Our research approach focuses on the evaluation of the later freeform documents. It was motivated by a research effort by Dong and Agogino (Dong and Agogino, 1997) on learning ontologies from documentation. It is a two-phase approach. In a first step the single terms of the documents are indexed and their semantic relations are analysed. In a second step the documents are clustered in regard to the semantic analysis. These clusters now allow for further evaluation of the relations and interdependencies between the documents as well as for making hypotheses about their content. By clustering the documents a kind of hierarchical structure is generated, that can be interpreted as a product/process model extracted (learned) from the documentation. It is now possible to link the information from the freeform documentation with highly structured information kept in product databases. Thus, this approach can be seen as an attempt to mediate between the analysis of purely unstructured and highly standardized documents.

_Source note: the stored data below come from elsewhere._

Machine-learning estimates (not calculations)

With ML-HSEsol, we obtain for Li7Mg7AlP8 in F-43m an ε_s of 11. With ML-r2SCAN, quasi-harmonic to first order, we obtain for Zr5Ga4Ge6Pt15 in Pmna a mean linear thermal expansion coefficient at 300 K from r2SCAN of 9 10⁻⁶/K.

A fitted model's guesses (not first-principles results)

We ran an ML model of a learned potential on amorphous Si<sub>0.68</sub>La<sub>0.32</sub>O<sub>0.92</sub>N<sub>0.613</sub> and found that its specific mass is 4.1 g/cm3. We ran ML-r²SCAN on amorphous Ge52Mg48 oxide (remark: a learned potential made the glass) and found that its energy of formation is -2.4 eV atom⁻¹. When cubic HfB<sub>12</sub>(110) on top of cubic C(100) is calculated with ML-r2SCAN+rVV10 with HSE06 band edges (remark: this method failed a lab check), the Φ<sub>Bn</sub> is 4.4 eV. When amorphous 64Y<sub>2</sub>O<sub>3</sub>–36Al<sub>2</sub>O<sub>3</sub> (mol%) is calculated with ML-r2SCAN with HSE06's shift (remark: a learned potential made the glass; this method failed a lab check), the predicted Tauc-plot optical bandgap is 5.5 eV. We ran ML-HSE06 + SOC on In0.5625Ga0.4375As/Al0.75Ga0.25As0.4375Sb0.5625 on InP(001) (remark: this method failed a lab check) and found that its hole barrier from the first layer into the second layer is -0.1 eV. When a ReO3-type ScF<sub>3</sub>(110)/rhombohedral Al<sub>2</sub>O<sub>3</sub>(0001) heterostructure, lattice match 2 is calculated with ML-r2SCAN+rVV10 with HSE06 band edges, the hole barrier from the film into the substrate is -2.7 eV. We ran ML-r2SCAN+U on cesium ditungstate in #14 and found that its shear modulus of elasticity is 29 GPa. When interstitial Sr in GeS<sub>4</sub>Sr<sub>2</sub> in #40 (optimal growth conditions for forming the defect) is calculated with ML-r2SCAN+rVV10 with HSE06 band edges (remark: further charges may be stable), the formation energy for E<sub>F</sub> in the middle of the band gap is 2.1 eV.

Within ML-r2SCAN meta-GGA, Zr<sub>4</sub>MnIr<sub>3</sub> (space group P4/mmm, No. 123) is found to have a bulk modulus B of 165 GPa. Within ML-r2SCAN meta-GGA, La<sub>2</sub>Zn<sub>3</sub>Al<sub>5</sub> (space group Ibam, No. 72) is found to have a bulk modulus B of 79 GPa.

Context Knowledge captured in Product and Product Data Models
Following the text analysis we suggest to concretise the "learned product model." Depending on the analysed corpora, the learned product will remain fuzzy. Our approach is to apply further context knowledge to strengthen the relations between the documents, to improved the quality of the generated hierarchical information structure.
Good sources of background- or context knowledge are the project-invariant knowledge formalized in product data models and the project-specific knowledge of the instantiated objects and relations of actual product models. Unfortunately, while product and product data models (here simply referred to as product models) for the design are close to being accepted in practice, in the foreseeable future there will no product models be available for the construction phases. Thus this research will concentrated on the use of these product models.
Lacking of several aspects concerning the production and the time dimension of construction, the diffuseness of the derived knowledge model can only be reduced, but it will not be possible to obtain a consistent information structure. The goal is to model the remaining fuzziness in detail, so that it can be presented to the user and be explicitly used for further analysis.
Modelling Uncertainties
Apart from the classical probability theory and the fuzzy theory in mathematics, there are several possibilities to consider uncertainties within the research domain of Artificial Intelligence, like certainty factors, dempster-shafer-theory and belief networks near the classic probability theory and the Fuzzy-theory in mathematics.
A promising approach for this research approach is the theory of belief networks [Olive and Smith 1990; Russel and Norvig 1995]. A belief network is a data structure which represents dependences between different variables. Every knot in the directed graph defining the network has a table of conditional probabilities assigned to it. This table quantifies the influence/dependency of presorted knots on the current knot. Thus belief networks allow for assigning explicit values to the semantic connections between terns and documents as wells as for further analysis of represented knowledge structure.
References
Dong A., Agogino A. M. (1997): Text Analysis for Constucting Design Representations. In: Artificial Intelligence in Engineering, Band 11 (2)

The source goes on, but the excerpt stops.